In this study, aluminum oxide (Al₂O₃) thin films are deposited via spatial atomic layer deposition on p-type silicon wafer. Then, a post-deposition annealing is performed in oxygen to activate the field-effect and chemical passivation. The annealing temperature is varied from 300 °C to 750 °C, and its effect on the structural properties and carrier lifetime of Al₂O₃/Si is investigated. The results show that at the annealing temperature of 600 °C, the highest minority carrier lifetime obtained is 446.5 μs and maximum surface recombination rate is 22.4 cm/s. Annealing temperatures higher than 600 °C lead to deteriorate surface passivation due to insufficient hydrogen passivation and structural change from AlO₄ to AlO₆ that cause low oxide fixed charge. Photovoltaic performance is simulated and compared with experimental results.
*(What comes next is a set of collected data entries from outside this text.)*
A fitted model's guesses (not first-principles results).

a-SiO2/(W,Gd)Ox/a-HfO2 (W:Gd = 75:25 in the interlayer) was studied in ML-r²SCAN (remark: a learned potential made the glass; this method failed a lab check; the HfO2 is largely crystalline), where its Vth shift equals -0.22 V.

a-SiO2/(Ga,Y)Ox/a-HfO2 (Ga:Y = 50:50 in the interlayer) was studied in ML-r²SCAN (remark: a learned potential made the glass; this method failed a lab check; the HfO2 is largely crystalline), where its Vth shift equals -0.17 V.

a-SiO2/(Cs,Ca)Ox/a-HfO2 (Cs:Ca = 50:50 in the interlayer) was studied in ML-r²SCAN (remark: a learned potential made the glass; this method failed a lab check; the HfO2 is largely crystalline), where its Vth shift equals -1.61 V.

a-SiO2/(Y,Sr)Ox/a-HfO2 (Y:Sr = 75:25 in the interlayer) was studied in ML-r²SCAN (remark: a learned potential made the glass; this method failed a lab check; the HfO2 is largely crystalline), where its Vth shift equals -0.64 V.

a-SiO2/(In,Sc)Ox/a-HfO2 (In:Sc = 75:25 in the interlayer) was studied in ML-r²SCAN (remark: a learned potential made the glass; this method failed a lab check; the HfO2 is largely crystalline), where its Vth shift equals -0.14 V.

Within ML-r²SCAN, a-SiO2/(Pr,U)Ox/a-HfO2 (Pr:U = 50:50 in the interlayer) (remark: a learned potential made the glass; this method failed a lab check; the HfO2 is largely crystalline) is found to have a Vth shift of -0.30 V.

Within ML-r²SCAN, a-SiO2/(V,Mg)Ox/a-HfO2 (V:Mg = 75:25 in the interlayer) (remark: a learned potential made the glass; this method failed a lab check; the HfO2 is largely crystalline) is found to have a Vth shift of -0.20 V.

Within ML-r²SCAN, amorphous SiO2/HfO2 with an oxide layer of 50% Mo and 50% In, at 10.9×10¹⁴ cations/cm² (remark: a learned potential made the glass; this method failed a lab check; the HfO2 is largely crystalline) is found to have a Vth shift of -0.19 V.

Within ML-r²SCAN, amorphous SiO2/HfO2 with an oxide layer of 50% La and 50% Mo (remark: a learned potential made the glass; this method failed a lab check; the HfO2 is largely crystalline) is found to have a Vth shift of -0.44 V.

Within ML-r²SCAN, a-SiO2/(Be,Sr)Ox/a-HfO2 (Be:Sr = 50:50 in the interlayer) (remark: a learned potential made the glass; this method failed a lab check; the HfO2 is largely crystalline) is found to have a Vth shift of -0.66 V.

Within ML-r²SCAN, a-SiO2/(Lu,In)Ox/a-HfO2 (Lu:In = 75:25 in the interlayer) (remark: a learned potential made the glass; this method failed a lab check; the HfO2 is largely crystalline) is found to have a Vth shift of -0.19 V.

a-SiO2/(In,Lu)Ox/a-HfO2 (In:Lu = 50:50 in the interlayer) was studied in ML-r²SCAN (remark: a learned potential made the glass; this method failed a lab check; the HfO2 is largely crystalline), where its Vth shift equals -0.17 V.

Within ML-r²SCAN, amorphous SiO2/HfO2 with an oxide layer of 50% Ba and 50% U (remark: a learned potential made the glass; this method failed a lab check; the HfO2 is largely crystalline) is found to have a Vth shift of -0.60 V.

Within ML-r²SCAN, a-SiO2/(B,Eu)Ox/a-HfO2 (B:Eu = 50:50 in the interlayer) (remark: a learned potential made the glass; this method failed a lab check; the HfO2 is largely crystalline) is found to have a Vth shift of -0.34 V.

Within ML-r²SCAN, a-SiO2/(Ac,Sc)Ox/a-HfO2 (Ac:Sc = 75:25 in the interlayer) (remark: a learned potential made the glass; this method failed a lab check; the HfO2 is largely crystalline) is found to have a Vth shift of -0.52 V.

an amorphous SiO2/HfO2 stack with a layer of thallium oxide at a cation areal density of 10.9×10¹⁴ cm⁻² was studied in ML-r²SCAN (remark: a learned potential made the glass; this method failed a lab check; the HfO2 is largely crystalline), where its Vth shift equals -1.16 V.

Within ML-r²SCAN, a-SiO2/(Nd,W)Ox/a-HfO2 (Nd:W = 75:25 in the interlayer) (remark: a learned potential made the glass; this method failed a lab check; the HfO2 is largely crystalline) is found to have a Vth shift of -0.43 V.

Within ML-r²SCAN, a-SiO2/(La,Sc)Ox/a-HfO2 (La:Sc = 75:25 in the interlayer) (remark: a learned potential made the glass; this method failed a lab check; the HfO2 is largely crystalline) is found to have a Vth shift of -0.54 V.

Within ML-r²SCAN, a-SiO2/(Mg,Y)Ox/a-HfO2 (Mg:Y = 50:50 in the interlayer) (remark: a learned potential made the glass; this method failed a lab check; the HfO2 is largely crystalline) is found to have a Vth shift of -0.37 V.

a-SiO2/(Nd,Li)Ox/a-HfO2 (Nd:Li = 75:25 in the interlayer) was studied in ML-r²SCAN (remark: a learned potential made the glass; this method failed a lab check; the HfO2 is largely crystalline), where its Vth shift equals -0.69 V.

Within ML-r²SCAN, amorphous SiO2/HfO2 with an oxide layer of 50% Nd and 50% W (remark: a learned potential made the glass; this method failed a lab check; the HfO2 is largely crystalline) is found to have a Vth shift of -0.35 V.

Within ML-r²SCAN, amorphous SiO2/HfO2 with an oxide layer of 75% Nb and 25% Gd (remark: a learned potential made the glass; this method failed a lab check; the HfO2 is largely crystalline) is found to have a Vth shift of -0.19 V.

Within ML-r²SCAN, a-SiO2/(Na,Mg)Ox/a-HfO2 (Na:Mg = 75:25 in the interlayer) (remark: a learned potential made the glass; this method failed a lab check; the HfO2 is largely crystalline) is found to have a Vth shift of -1.32 V.

Within ML-r²SCAN, a-SiO2/(Gd,Yb)Ox/a-HfO2 (Gd:Yb = 50:50 in the interlayer) (remark: a learned potential made the glass; this method failed a lab check; the HfO2 is largely crystalline) is found to have a Vth shift of -0.37 V.

Within ML-r²SCAN, amorphous SiO2/HfO2 with an oxide layer of 50% Eu and 50% Lu (remark: a learned potential made the glass; this method failed a lab check; the HfO2 is largely crystalline) is found to have a Vth shift of -0.35 V.

an amorphous SiO2/HfO2 stack with a layer of boron oxide was studied in ML-r²SCAN (remark: a learned potential made the glass; this method failed a lab check; the HfO2 is largely crystalline), where its Vth shift equals -0.14 V.

a-SiO2/(Sc,Nb)Ox/a-HfO2 (Sc:Nb = 50:50 in the interlayer) was studied in ML-r²SCAN (remark: a learned potential made the glass; this method failed a lab check; the HfO2 is largely crystalline), where its Vth shift equals -0.11 V.

Within ML-r²SCAN, a-SiO2/(Ba,Al)Ox/a-HfO2 (Ba:Al = 75:25 in the interlayer) (remark: a learned potential made the glass; this method failed a lab check; the HfO2 is largely crystalline) is found to have a Vth shift of -1.08 V.

Within ML-r²SCAN, a-SiO2/(La,Sn)Ox/a-HfO2 (La:Sn = 50:50 in the interlayer) (remark: a learned potential made the glass; this method failed a lab check; the HfO2 is largely crystalline) is found to have a Vth shift of -0.37 V.

Within ML-r²SCAN, a-SiO2/(Ca,Ga)Ox/a-HfO2 (Ca:Ga = 75:25 in the interlayer) (remark: a learned potential made the glass; this method failed a lab check; the HfO2 is largely crystalline) is found to have a Vth shift of -0.66 V.

Within ML-r²SCAN, a-SiO2/(La,Na)Ox/a-HfO2 (La:Na = 75:25 in the interlayer) (remark: a learned potential made the glass; this method failed a lab check; the HfO2 is largely crystalline) is found to have a Vth shift of -0.97 V.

The simulation shows that the p-type passivated emitter and rear contact (PERC) solar cell with the Al₂O₃ single layer annealed at 600 °C can have open-circuit voltage (V_oc) of 678 mV and conversion efficiency (η) of 21.96%, while the PERC solar cell with SiN_x:H/Al₂O₃ doubled layer can achieve V_oc of 679.7 mV and η of 22.03%, which is very close to the upper limit in the case of ideal rear passivation. The simulation is in a good agreement with the fabricated PERC solar cell showing V_oc = 679.2 mV and η = 21.6%.